The people's voice of reason
December 8, 2024 – DAMASCUIS, SYRIA – the Syrian capital of Damascus fell without a fight after longtime Syrian dictator Bashar al-Assad, along with his wife and three children, got on a plane and left the country for Moscow. The Russians say that he has left the country and left instructions with them on the transfer of power.
The Assad family rose to power in Syria on November 11, 1970, when Hafez al-Assad seized power in a coup over other factions of the Ba'ath party and ruled with an iron fist. Bashar Assad inherited power from his father.
The country became destabilized when the United States defeated Al Qaeda of Iraq. Those forces sought sanctuary with Sunni Syrian villages. The Syrian Civil War began in 2011 during the "Arab Spring" when Democracy supporters began a series of uprisings against the Assad dictatorship – which quickly erupted into civil war. Al Qaeda soon was involved in the conflict seeking to create a more Islamic state. The Iranian backed Hezbollah militia – which rules vast swathes of southern Lebanon supported the Assad regime.
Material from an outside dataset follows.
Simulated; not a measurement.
{"material": "amorphous SiO₂/largely crystalline HfO₂ with an oxide layer of 75% Ti and 25% Sn", "family": "dipole layers between amorphous silica and largely crystalline hafnia", "design": {"dopant": "Sn", "codopant": "Ti", "share": 75}, "added_cations_1e14_per_cm2": {"Sn": 1.81, "Ti": 5.44}, "method": "Learned potentials made this structure. NEP89 quenched the two films, and PET-MAD relaxed them, and then, with every mass set to 25 u, melted the middle of the stack at 5000 K, held it at 3200 K for 4.5 ps, cooled it to 1400 K in 9 ps and then to 100 K, and relaxed it. r²SCAN at 500 eV (PAW, Γ point, dipole correction) then relaxed it for up to 12 steps, towards 0.12 eV/Å. Atoms tagged 0 stayed where the potentials put them, and those tagged 2 moved as one body. The undoped stacks' and crystalline oxides' values were calculated beforehand in the DFT code, with the same PAW files. A threshold shift is the vacuum step of a blank, which is the same stack with a layer of HfO₂, less this stack's.", "check_against_measurements": "This method missed its check: for six elements, differences between mean shifts were 0.32 V off, where 0.25 was allowed and predicting no change gives 0.44. That supports a large change's direction, and not its size. The other quantities are unchecked. No measured shift was compared for Sn. Measured with Ti alone, in other stacks: about +0.25 V for 1 nm of its oxide (Maeng et al., Applied Physics Letters 96, 082905, 2010).", "limits": "There is no silicon channel, gate metal or fixed charge, and the layer was put at the interface by hand. The potentials have no explicit long-range electrostatics. PET-MAD's energies favour large dipoles more than r²SCAN's do, so it probably exaggerates differences between layers. The slab's free faces can set its gap. The melt's height is fixed by an assumed volume for each oxide, which the added thickness mostly repeats.", "note": "This is one small glass. Its step scatters from glass to glass by 0.6 to 1.2 V, depending on the layer, so only the mean of many is a prediction. A state's shares are as the DFT code divides it among the atoms, and another division would give other shares.", "zero_of_the_shifts": "The blank only adds HfO₂ to HfO₂, which should shift nothing, yet its vacuum step lies 0.26 ± 0.05 V from that of the stack with no layer, for an unknown cause. So the zero of these shifts is unsure by about that much, and those from the blank were mostly more negative than the measured ones. This layer's mean shift is negative from the blank and positive from the stack with no layer, so the calculation doesn't show which way it moves a threshold.", "threshold_shift_of_all_cells_V": {"mean": -0.15, "standard_error": 0.065, "cells": 123, "mean_from_the_stack_with_no_layer": 0.126}, "r2SCAN": {"vacuum_step_hafnia_less_silica_eV": -2.062, "slab_gap_eV": 3.291, "highest_filled_state_shares": {"O": 0.96, "Si": 0.03, "Hf": 0.01, "Ti": 0.0, "Sn": 0.0}, "lowest_empty_state_shares": {"O": 0.28, "Si": 0.01, "Hf": 0.02, "Ti": 0.59, "Sn": 0.11}, "threshold_shift_V": 0.47, "largest_force_left_eV_per_angstrom": 0.095, "dopants": {"Sn": {"effective_coordination_number": 4.84, "oxygen_bond_angstrom": 2.024, "share_of_its_oxygens_on_Si": 0.3, "share_of_its_oxygens_on_Hf": 0.5}, "Ti": {"effective_coordination_number": 4.21, "oxygen_bond_angstrom": 1.87, "share_of_its_oxygens_on_Si": 0.35, "share_of_its_oxygens_on_Hf": 0.35}}, "Si_O_Si_bridges": 43, "oxygens_on_one_Si": 10, "O_O_bonds": 0}, "structure_from_the_learned_potentials": {"cell_angstrom": [10.5, 10.5, 29.0], "elements": "O O O Si O Si O Si O O O Si Si O Si O Si O O Si O O O Si Si O O O Si Si O Si O Si O Si O Si O Si O O Si O Si O O O O Si O O O O O O O O O O Si O Si O Si O O O O O Si O O O O O Hf O Hf Hf Hf Hf O O O O Hf O O Hf O O Hf O O Hf O O Hf O O O Hf O O O O Hf O Hf Hf O O O Hf O Hf O Hf O Hf O O Hf O O O O O O O O O O Hf Hf O Hf O Hf O O Hf O O O O Ti Sn O Ti O O O Ti O Ti Sn O Ti O O O O O Ti O O", "tags": "000101100101110000010110110111000110101010011011010010101100001101010001111121112211212122222212221121112121221222111212111222212112112122122112111111111111111111111111", "positions_angstrom": [[5.747, 2.725, 7.808], [1.735, 3.892, 5.84], [0.318, 4.396, 7.986], [6.141, 3.189, 9.325], [6.294, 5.914, 7.668], [6.368, 4.606, 13.708], [2.08, 3.821, 9.924], [0.259, 4.372, 6.359], [9.318, 0.576, 5.578], [7.113, 6.543, 10.086], [5.131, 6.697, 5.572], [9.602, 9.167, 14.151], [1.027, 4.886, 9.337], [0.429, 1.689, 12.197], [8.843, 1.992, 6.238], [10.344, 5.91, 5.955], [7.461, 5.685, 8.77], [9.013, 8.357, 6.218], [1.593, 8.544, 7.942], [5.564, 9.343, 11.946], [6.5, 4.325, 5.617], [5.288, 9.094, 10.34], [9.746, 9.791, 12.613], [5.953, 2.95, 6.219], [1.576, 7.802, 9.35], [4.363, 8.996, 12.98], [3.918, 0.04, 8.805], [10.366, 5.254, 10.42], [10.314, 6.682, 11.216], [4.137, 8.957, 9.221], [9.634, 3.344, 5.748], [9.035, 6.769, 6.42], [1.346, 0.962, 8.61], [3.438, 3.823, 10.84], [7.566, 5.018, 14.743], [6.416, 5.857, 6.039], [0.186, 7.898, 10.178], [2.049, 9.017, 6.459], [6.552, 2.109, 10.449], [10.226, 0.905, 8.641], [6.771, 8.274, 12.148], [4.352, 7.884, 7.911], [3.193, 3.701, 6.568], [1.86, 6.242, 9.059], [7.29, 6.824, 11.679], [0.735, 9.336, 5.602], [2.857, 8.436, 10.1], [6.5, 5.643, 12.452], [9.304, 1.963, 7.807], [6.778, 1.803, 12.039], [8.743, 6.346, 7.992], [9.842, 10.011, 7.914], [3.418, 5.194, 11.733], [4.4, 3.028, 5.654], [6.005, 0.388, 12.288], [3.531, 5.275, 7.049], [4.792, 3.885, 9.932], [4.953, 4.794, 14.559], [7.236, 1.981, 5.903], [2.794, 10.474, 6.567], [9.833, 9.723, 6.314], [7.792, 6.409, 5.464], [9.675, 0.731, 11.799], [8.351, 1.517, 12.285], [3.943, 6.858, 6.675], [9.722, 0.712, 10.177], [7.516, 4.09, 9.087], [1.76, 3.969, 13.459], [2.828, 7.73, 5.862], [3.059, 2.506, 7.69], [2.815, 0.906, 7.919], [9.243, 10.474, 15.089], [2.579, 4.27, 16.101], [5.998, 2.704, 19.861], [3.149, 6.902, 14.201], [2.376, 0.128, 19.161], [0.732, 5.526, 23.105], [4.47, 7.995, 18.0], [9.502, 3.988, 18.121], [0.721, 1.276, 19.386], [2.484, 8.19, 22.0], [7.731, 5.527, 23.105], [1.342, 2.031, 14.886], [0.158, 0.276, 17.483], [7.733, 6.779, 21.522], [6.04, 7.931, 19.925], [9.482, 8.19, 22.003], [6.006, 0.209, 19.813], [7.73, 4.055, 21.717], [5.979, 2.939, 22.007], [0.731, 9.305, 21.718], [9.48, 4.379, 23.532], [7.733, 0.274, 23.111], [7.73, 1.528, 21.53], [7.704, 10.444, 17.865], [0.732, 0.274, 23.112], [5.986, 9.627, 23.533], [2.482, 4.377, 23.535], [2.525, 3.978, 18.137], [7.724, 2.776, 17.947], [7.734, 9.308, 21.714], [4.275, 2.799, 17.979], [7.737, 6.555, 19.379], [9.502, 0.105, 19.668], [5.977, 1.571, 23.484], [7.704, 5.301, 17.598], [2.48, 6.819, 23.473], [0.791, 6.668, 19.333], [5.982, 6.822, 23.475], [4.23, 5.526, 23.103], [6.02, 3.948, 18.238], [4.228, 4.053, 21.715], [9.48, 9.626, 23.536], [9.483, 1.569, 23.484], [2.814, 9.084, 17.722], [7.527, 7.942, 17.833], [6.025, 9.325, 18.377], [2.479, 1.567, 23.486], [9.361, 9.17, 18.113], [5.979, 4.381, 23.529], [4.189, 1.304, 19.374], [6.022, 5.388, 19.64], [4.453, 10.48, 17.814], [2.48, 2.936, 22.01], [0.731, 6.778, 21.52], [4.232, 6.779, 21.52], [2.484, 9.624, 23.531], [3.035, 9.529, 15.724], [9.484, 6.82, 23.477], [9.432, 7.932, 19.767], [0.68, 5.321, 17.744], [0.731, 1.526, 21.528], [2.536, 5.406, 19.541], [2.502, 2.62, 19.87], [9.48, 2.939, 22.009], [4.253, 6.585, 19.41], [4.229, 1.528, 21.528], [5.984, 8.19, 22.001], [0.824, 2.764, 17.979], [4.234, 0.274, 23.111], [4.236, 9.306, 21.717], [9.454, 5.427, 19.574], [7.771, 1.324, 19.424], [0.732, 4.053, 21.718], [0.814, 8.309, 17.968], [9.542, 7.306, 16.696], [9.838, 3.331, 16.014], [4.242, 6.082, 15.73], [7.768, 6.713, 15.834], [8.438, 8.079, 14.436], [2.312, 5.725, 13.059], [1.035, 6.712, 12.282], [0.617, 8.568, 14.652], [8.897, 6.807, 11.936], [1.993, 1.899, 13.0], [5.738, 7.011, 15.782], [0.789, 7.151, 16.011], [10.305, 1.378, 15.914], [4.44, 5.309, 17.613], [1.076, 3.996, 15.214], [6.4, 3.073, 13.033], [3.295, 2.508, 11.793], [2.553, 7.89, 19.804], [2.531, 7.096, 16.648], [2.337, 0.147, 13.276], [2.85, 9.075, 14.038], [0.596, 5.761, 14.877], [9.488, 2.694, 19.802]]}, "structure_after_r2SCAN": {"cell_angstrom": [10.5, 10.5, 29.0], "elements": "O O O Si O Si O Si O O O Si Si O Si O Si O O Si O O O Si Si O O O Si Si O Si O Si O Si O Si O Si O O Si O Si O O O O Si O O O O O O O O O O Si O Si O Si O O O O O Si O O O O O Hf O Hf Hf Hf Hf O O O O Hf O O Hf O O Hf O O Hf O O Hf O O O Hf O O O O Hf O Hf Hf O O O Hf O Hf O Hf O Hf O O Hf O O O O O O O O O O Hf Hf O Hf O Hf O O Hf O O O O Ti Sn O Ti O O O Ti O Ti Sn O Ti O O O O O Ti O O", "tags": "000101100101110000010110110111000110101010011011010010101100001101010001111121112211212122222212221121112121221222111212111222212112112122122112111111111111111111111111", "positions_angstrom": [[5.747, 2.725, 7.808], [1.735, 3.892, 5.84], [0.318, 4.396, 7.986], [6.19, 3.156, 9.307], [6.294, 5.914, 7.668], [6.642, 4.57, 13.598], [2.152, 3.805, 9.882], [0.259, 4.372, 6.359], [9.318, 0.576, 5.578], [7.156, 6.569, 10.067], [5.131, 6.697, 5.572], [9.946, 9.056, 14.024], [1.088, 4.866, 9.309], [0.506, 1.683, 12.23], [8.843, 1.992, 6.238], [10.344, 5.91, 5.955], [7.461, 5.685, 8.77], [9.013, 8.357, 6.218], [1.593, 8.544, 7.942], [5.711, 9.338, 11.834], [6.5, 4.325, 5.617], [5.383, 9.087, 10.252], [9.987, 9.725, 12.522], [5.953, 2.95, 6.219], [1.63, 7.788, 9.336], [4.538, 8.881, 12.846], [3.918, 0.04, 8.805], [10.446, 5.206, 10.415], [10.411, 6.642, 11.177], [4.17, 8.96, 9.199], [9.634, 3.344, 5.748], [9.035, 6.769, 6.42], [1.346, 0.962, 8.61], [3.518, 3.802, 10.779], [7.909, 4.917, 14.576], [6.416, 5.857, 6.039], [0.231, 7.868, 10.147], [2.049, 9.017, 6.459], [6.666, 2.047, 10.377], [10.226, 0.905, 8.641], [6.977, 8.348, 12.055], [4.352, 7.884, 7.911], [3.193, 3.701, 6.568], [1.915, 6.23, 9.042], [7.416, 6.856, 11.634], [0.735, 9.336, 5.602], [2.905, 8.428, 10.096], [6.626, 5.7, 12.43], [9.304, 1.963, 7.807], [6.9, 1.751, 11.962], [8.743, 6.346, 7.992], [9.842, 10.011, 7.914], [3.512, 5.157, 11.687], [4.4, 3.028, 5.654], [6.044, 0.389, 12.226], [3.531, 5.275, 7.049], [4.88, 3.886, 9.913], [5.258, 4.713, 14.476], [7.236, 1.981, 5.903], [2.794, 10.474, 6.567], [9.833, 9.723, 6.314], [7.792, 6.409, 5.464], [9.798, 0.686, 11.785], [8.434, 1.365, 12.298], [3.943, 6.858, 6.675], [9.776, 0.712, 10.177], [7.516, 4.09, 9.087], [1.982, 3.845, 13.314], [2.828, 7.73, 5.862], [3.059, 2.506, 7.69], [2.815, 0.906, 7.919], [9.648, 10.306, 15.059], [3.058, 4.19, 15.873], [6.542, 2.631, 19.59], [3.337, 6.851, 14.121], [2.923, 0.056, 18.942], [1.297, 5.454, 22.826], [5.008, 7.929, 17.75], [10.027, 3.911, 17.893], [1.263, 1.201, 19.12], [3.048, 8.118, 21.722], [8.295, 5.454, 22.826], [1.83, 1.89, 14.787], [0.723, 0.187, 17.255], [8.297, 6.707, 21.243], [6.609, 7.87, 19.646], [10.046, 8.118, 21.725], [6.54, 0.138, 19.531], [8.294, 3.983, 21.439], [6.543, 2.867, 21.729], [1.295, 9.233, 21.439], [10.044, 4.306, 23.254], [8.297, 0.202, 22.832], [8.294, 1.456, 21.251], [8.246, 10.372, 17.611], [1.296, 0.201, 22.833], [6.55, 9.555, 23.254], [3.046, 4.304, 23.256], [3.082, 3.898, 17.89], [8.263, 2.692, 17.704], [8.298, 9.235, 21.435], [4.827, 2.716, 17.705], [8.272, 6.491, 19.122], [10.048, 0.028, 19.409], [6.541, 1.499, 23.205], [8.237, 5.22, 17.355], [3.044, 6.747, 23.194], [1.333, 6.583, 19.063], [6.546, 6.749, 23.196], [4.794, 5.454, 22.825], [6.557, 3.866, 17.977], [4.792, 3.981, 21.436], [10.044, 9.553, 23.257], [10.047, 1.497, 23.205], [3.321, 9.006, 17.522], [8.024, 7.85, 17.524], [6.552, 9.261, 18.088], [3.043, 1.494, 23.207], [9.895, 9.089, 17.828], [6.543, 4.308, 23.251], [4.736, 1.226, 19.096], [6.565, 5.313, 19.375], [4.97, 10.406, 17.536], [3.044, 2.864, 21.731], [1.295, 6.706, 21.241], [4.796, 6.707, 21.241], [3.048, 9.552, 23.252], [3.293, 9.447, 15.538], [10.048, 6.747, 23.198], [9.946, 7.866, 19.486], [1.182, 5.242, 17.476], [1.296, 1.454, 21.249], [3.058, 5.334, 19.289], [3.055, 2.55, 19.591], [10.044, 2.866, 21.73], [4.788, 6.51, 19.139], [4.793, 1.455, 21.249], [6.548, 8.118, 21.722], [1.36, 2.697, 17.7], [4.798, 0.201, 22.832], [4.8, 9.234, 21.438], [9.988, 5.358, 19.328], [8.318, 1.233, 19.16], [1.296, 3.981, 21.439], [1.321, 8.232, 17.731], [10.054, 7.197, 16.455], [10.246, 3.21, 15.796], [4.63, 6.056, 15.576], [8.194, 6.618, 15.656], [8.759, 8.005, 14.304], [2.412, 5.688, 13.013], [1.161, 6.69, 12.209], [0.964, 8.444, 14.443], [9.008, 6.761, 11.907], [2.184, 1.781, 12.842], [6.16, 6.946, 15.556], [1.3, 7.038, 15.826], [10.729, 1.271, 15.724], [4.942, 5.221, 17.404], [1.503, 3.859, 15.093], [6.61, 3.069, 12.903], [3.447, 2.426, 11.648], [3.096, 7.823, 19.535], [3.029, 6.96, 16.601], [2.465, 0.008, 13.04], [3.029, 8.982, 13.858], [1.017, 5.634, 14.705], [10.048, 2.617, 19.54]]}, "run_times": ["melt and quench of 2 cells with the learned potential PET-MAD, 64 runs (168 atoms): 2,200 to 5,316 s each on 4 vCPUs (AMD EPYC, Intel Xeon).", "r²SCAN relaxation, 128 runs (168 atoms): 105 to 1,274 s each on 16 vCPUs (AMD EPYC, Intel Xeon).", "HSE06 single point, 4 runs (168 atoms): 670 to 1,073 s each on 16 vCPUs (AMD EPYC, Intel Xeon)."]}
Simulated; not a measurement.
{"formula": "BaGaAlTe4", "space_group": "P4/nbm", "property": "doping limits", "method": {"name": "r²SCAN+rVV10 supercells of the charged native defects, at one k-point, corrected for their size, and set against HSE06's band edges", "program": "VASP 6.6.1, with our DFT code for the band edges and the permittivity, and pydefect 0.10.1 for the correction", "known_error": "Where two crystals' limits differed by 0.75 eV or more, the one with the lower value had reached the higher measured carrier density in 26 of 26 p-type pairs, mostly against three oxides, and 36 of 47 n-type ones, and in wide gaps the limits can be too hopeful by 0.7 eV or more."}, "notes": ["A limit is the Fermi level at which the first of these native defects costs nothing, and says nothing of whether a dopant dissolves or is shallow.", "The remaining notes are on the crystal's structure and ground state.", "The gap in r²SCAN+rVV10 is typically 20 to 30% too narrow, by our tests.", "With spin–orbit coupling a gap in r²SCAN+rVV10 is usually too narrow, so it needn't be nearer the real one than the gap without."], "structure": {"origin_choice": 2, "cell": {"a": 8.511, "c": 6.724}, "sites": [["Ba", "2a", 0.25, 0.25, 0], ["Ga", "2c", 0.75, 0.25, 0], ["Al", "2d", 0.75, 0.25, 0.5], ["Te", "8m", 0.0812, 0.9188, 0.2525]], "relaxed_in": "r²SCAN+rVV10", "starting_structure": "a calculated one, made by putting other elements into a structure from the Materials Project or the Crystallography Open Database and relaxing it with the learned potential PET-OMat"}, "values": {"host_band_gap_eV": 1.67, "p_type_limit_above_valence_band_eV": 0.11, "n_type_limit_below_conduction_band_eV": -0.38, "growth_for_these_limits": "the best for each doping"}, "ground_state": {"method": "r²SCAN+rVV10", "program": "our DFT code", "energy_above_hull_meV_per_atom": 0, "magnetic_order": "none"}, "notes_on_the_results": {"notes": ["The limits are from vacancies of Ba, Ga, Al and Te; interstitial Ba, Ga, Al and Te; the antisites Te on Ba, Te on Ga, Te on Al, Ba on Te, Ga on Te, Ga on Ba, Al on Te, Al on Ba and Ga on Al. Net charges are in brackets, with any spin. With its electrons paired, each is taken at its usual charges, or, if it has none, at growing charges of both signs, up to one that is too great for it, and beyond 4 only as far as its ions' full charges lead. Unpaired electrons are tried where one of those states has a level for them. A listed state needn't be the defect's stable one anywhere in the gap, and at a high charge may include carriers that the host traps beside it. The supercell has 56 atoms, and its images lie 13.4 Å apart. There, at one mean-value k-point, away from Γ, VASP relaxed 89 defect structures with PBEsol, and then, with r²SCAN+rVV10, each defect's best at each charge that it held. A relaxation stops, often at its first step in the second functional, once it is predicted to gain under 4 meV more in the first or 8 meV in the second, and that gain is counted. One that runs out of steps may have up to 50 meV left. The size correction (after Kumagai and Oba) uses a static permittivity of 9.3 to 11.8 by axis.", "Aligned by the mean electrostatic potential, HSE06's valence-band top lies 0.20 eV below r²SCAN+rVV10's, and its conduction-band bottom 0.17 eV above r²SCAN+rVV10's, whose gap is 1.29 eV with the supercell's settings. These values leave out spin–orbit coupling, which narrows the ground state's gap by 0.25 eV. The chemical potentials are bounded by the crystal's competing phases, calculated in our DFT code with r²SCAN+rVV10 at 0 K. Any lower form of its own formula is ignored.", "p-type limit: 0.11 eV, counted from the valence-band top into the gap. With the Fermi level there, interstitial Ba (2+) costs nothing. By HSE06's edges that is too near the edge to tell whether p-type doping is hindered. This is in the growth that favours p-type doping most, with chemical potentials, counted from the elements at 0 K, of −4.57 eV for Ba, −0.88 eV for Ga, −1.33 eV for Al and −0.05 eV for Te, in equilibrium with solid BaAl₂Te₄ from the Materials Project, solid Ga₂Te₅ from the Materials Project and solid Ga₂Te₃ from the Materials Project.", "In that growth, with the Fermi level at the valence-band top, the formation energies, in the order in which the donors would pin it, are −0.21 eV for interstitial Ba (2+), 0.28 eV for interstitial Ga (+), 0.66 eV for Te on Ga (2+, spin 1/2), 1.35 eV for interstitial Ga (3+), 1.38 eV for Te on Ga (3+), 1.40 eV for interstitial Al (3+), 0.97 eV for Te on Al (2+, spin 1/2), 1.51 eV for Te on Al (3+), 1.01 eV for Te on Ba (2+), 1.09 eV for the Te vacancy (2+), 1.14 eV for interstitial Al (2+, spin 1/2), 1.97 eV for Ga on Te (3+), 0.67 eV for Te on Ga (+), 2.71 eV for Ba on Te (4+), 0.71 eV for Te on Ba (+, spin 1/2), 3.67 eV for Al on Te (5+), 0.80 eV for Te on Al (+), 2.43 eV for Ba on Te (3+, spin 1/2), 2.60 eV for Al on Te (3+), 3.72 eV for Al on Te (4+, spin 1/2), 2.24 eV for Ga on Te (2+, spin 1/2), 2.45 eV for Ba on Te (2+), 3.12 eV for Al on Te (2+, spin 1/2), 1.60 eV for Ga on Ba (+), 1.62 eV for Al on Ba (+), 1.71 eV for the Te vacancy (+, spin 1/2), 2.75 eV for Ga on Te (+), 3.76 eV for Ba on Te (+, spin 1/2) and 3.80 eV for Al on Te (+). Where a defect costs more at a greater charge, by these energies it never takes that charge with the Fermi level in the gap. Interstitial Ba (2+) has 8 Te at 3.57 Å, 2 Ba at 3.93 Å and 4 Al at 4.24 Å.", "n-type limit: −0.38 eV, counted from the conduction-band bottom into the gap, and so inside the band. Only with the Fermi level there would the Ba vacancy (2−) cost nothing. This is in the growth that favours n-type doping most, with chemical potentials, counted from the elements at 0 K, of −3.59 eV for Ba, −0.20 eV for Ga, −0.65 eV for Al and −0.64 eV for Te, in equilibrium with solid BaAl₂Te₄ from the Materials Project, solid BaTe from the Materials Project and solid GaTe from the Materials Project.", "In that growth, with the Fermi level at the conduction-band bottom, the formation energies, in the order in which the acceptors would pin it, are 0.76 eV for the Ba vacancy (2−), 1.70 eV for the Ga vacancy (3−), 1.73 eV for the Al vacancy (3−), 0.83 eV for Ga on Ba (−), 1.85 eV for the Ga vacancy (2−, spin 1/2), 1.91 eV for the Al vacancy (2−, spin 1/2), 2.42 eV for interstitial Te (2−), 4.02 eV for Ga on Te (3−), 5.51 eV for Te on Ba (4−), 2.84 eV for Te on Ba (2−), 4.47 eV for Te on Ba (3−, spin 1/2), 3.10 eV for Ga on Te (2−, spin 1/2), 5.03 eV for Al on Te (3−), 1.99 eV for interstitial Te (−, spin 1/2), 3.99 eV for Al on Te (2−, spin 1/2), 2.02 eV for the Ba vacancy (−, spin 1/2), 2.27 eV for Te on Ba (−, spin 1/2), 2.69 eV for Ga on Te (−) and 3.71 eV for Al on Te (−). Where a defect costs more at a greater charge, by these energies it never takes that charge with the Fermi level in the gap. Around the Ba vacancy (2−), its 8 nearest Te (at first 3.59 Å away) move about 0.05 Å inwards, and its 4 nearest Ga (at first 4.26 Å away) move about 0.05 Å inwards.", "Interstitial Ga (2+), Te on Ba (4+), Te on Ba (3+), Ga on Te (5+), Ga on Te (4+) and Ga on Ba (2+) are left out, since each doesn't hold that charge here, and takes electrons from the valence band or from distant atoms. The Te vacancy (2−), the Te vacancy (−), Ba on Te (2−), Ba on Te (−), Ga on Al (2−) and Ga on Al (−) are left out, since each doesn't hold that charge here, and gives electrons to the conduction band or to distant atoms. Whether a defect holds a charge was tested only in PBEsol or r²SCAN, so a state that is left out might be held with the Fermi level between r²SCAN's band edge and HSE06's. Both limits lie beyond r²SCAN's own band edges, so such a state could pin the Fermi level sooner. A hole or an electron in a wide orbital that is made of a band's own states is taken to move with that band's edge from r²SCAN to HSE06. The formation energies above include that change, which is 0.40 eV for interstitial Ga (3+), 0.20 eV for Te on Ba (+, spin 1/2), 0.40 eV for Te on Ga (3+), 0.40 eV for Te on Al (3+), 0.20 eV for Te on Al (2+, spin 1/2), 0.20 eV for the Ba vacancy (−, spin 1/2), 0.17 eV for Te on Ba (3−, spin 1/2), 0.35 eV for Ga on Te (3−) and 0.35 eV for Al on Te (3−)."]}, "run_times": {"this_property": ["Our DFT code, r²SCAN single point, 2 runs (14 atoms): 13 s (24 k-points) and 21 s (72 k-points) on 4 vCPUs (AMD EPYC).", "Our DFT code, r²SCAN single point with band energies (14 atoms, 24 k-points, bands at 34 k-points): 16 s on 16 vCPUs (AMD EPYC).", "Our DFT code, r²SCAN single point with band energies, 2 runs (14 atoms, 24 k-points): 19 s (bands at 11 k-points) and 19 s (bands at 8 k-points) on 4 vCPUs (AMD EPYC).", "Our DFT code, HSE06 single point with band energies (14 atoms, 36 k-points, bands at 1 k-point): 3.0 min on 16 vCPUs (AMD EPYC).", "Our DFT code, r²SCAN single point with band energies (14 atoms, 54 k-points, bands at 4 k-points): 16 s on 4 vCPUs (AMD EPYC).", "Our DFT code, r²SCAN DFPT Γ-point phonons, permittivity and Born charges with their ground state (14 atoms, 54 k-points, further k-points of its own for the field's response): 78 s on 16 vCPUs (AMD EPYC).", "pydefect, finite-size charge corrections, 138 runs: 2 to 3 s each on 4 vCPUs, summing to 5.1 min.", "Its runs, timed or not, include those on the perfect crystal, and any on an element, but not those behind its hull of competing phases."]}}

Assad brutally moved to suppress the rebels. Assad had received weapons of mass destruction from Iraqi dictator Saddam Hussein prior to an American invasion of Iraq in 2003 and Assad used some of those chemical weapons on rebel elements.
Then President of the United States Barack H. Obama and then Secretary of State Hillary R. Clinton moved to support the rebels. The U.S. was still occupying Iraq and Afghanistan at the time and had just toppled the Libyan government – a war that ended disastrously for the Libyan people – and many in Congress pushed back against U.S. forces getting involved in toppling Assad. Pro-Democracy forces were soon crushed and the U.S. support realigned with Syrian Kurds.
Ultimately the Obama administration did not intervene in the Syrian conflict. The Al Qaeda forces in Syria splintered. The most powerful and most radical faction became the Islamic State of Iraq and Syria (ISIS). ISIS then invaded Iraq. The Shiite dominated Iraqi Army was easily bested by the battle hardened ISIS forces and the U.S. was forced to confront the advancing ISIS armies in Central Iraq.
President Trump assembled a broad coalition of American, Iraqi, and Kurdish forces that ultimately pushed ISIS out of Iraq and back into Syria where the war continues to this day. Meanwhile Turkish forces crossed the border into Turkey on behalf of ethnic Turks in Syria and to do battle with the Kurds – who want their own homeland of territory comprising parts of Syria, Turkey, Iraq, and Iran.
Iran increased their support of Assad particularly as they needed to continue to move supplies to their Hezbollah allies in Lebanon. The Russians intervened on behalf of Assad as Russia has important naval and air bases in the region. The U.S., Russia, ISIS, Turkey, Iran/Hezbollah, and the Kurds all have military forces in parts of Syria to the present day. The U.S. and our allies have killed over 269 ISIS fighters in Syria and Iraq in an offensive that began on August 29.
The rebel group that ultimately brought down Assad were originally a faction of Al Qaeda that rejected the teachings of the founder of ISIS. The rebels – while still listed as a terrorist group – emphasizes that they are more moderate than ISIS. In November the rebels retook Aleppo (Syria's second largest city which has changed hands multiple times in the conflict) and then pushed on to Homs. After 13 years of war, Assad was unable to find an army to reenforce Homa or defend the Alawite homeland that has been his family's center of support thus Damascus fell shockingly rapidly after Homa.
The rebels took Syria shortly after Homs fell. The new leader of Syria is Abu Mohammed al-Jawlani. Can he unite the long divided country and what does that mean for Syria and the larger Middle East are questions the world is only beginning to answer.
President-elect Trump reacted to the news on Sunday.
"Assad is gone," Trump wrote on his social media platform Truth Social. "He has fled his country. His protector, Russia, Russia, Russia, led by Vladimir Putin, was not interested in protecting him any longer. There was no reason for Russia to be there in the first place. They lost all interest in Syria because of Ukraine, where close to 600,000 Russian soldiers lay wounded or dead, in a war that should never have started, and could go on forever."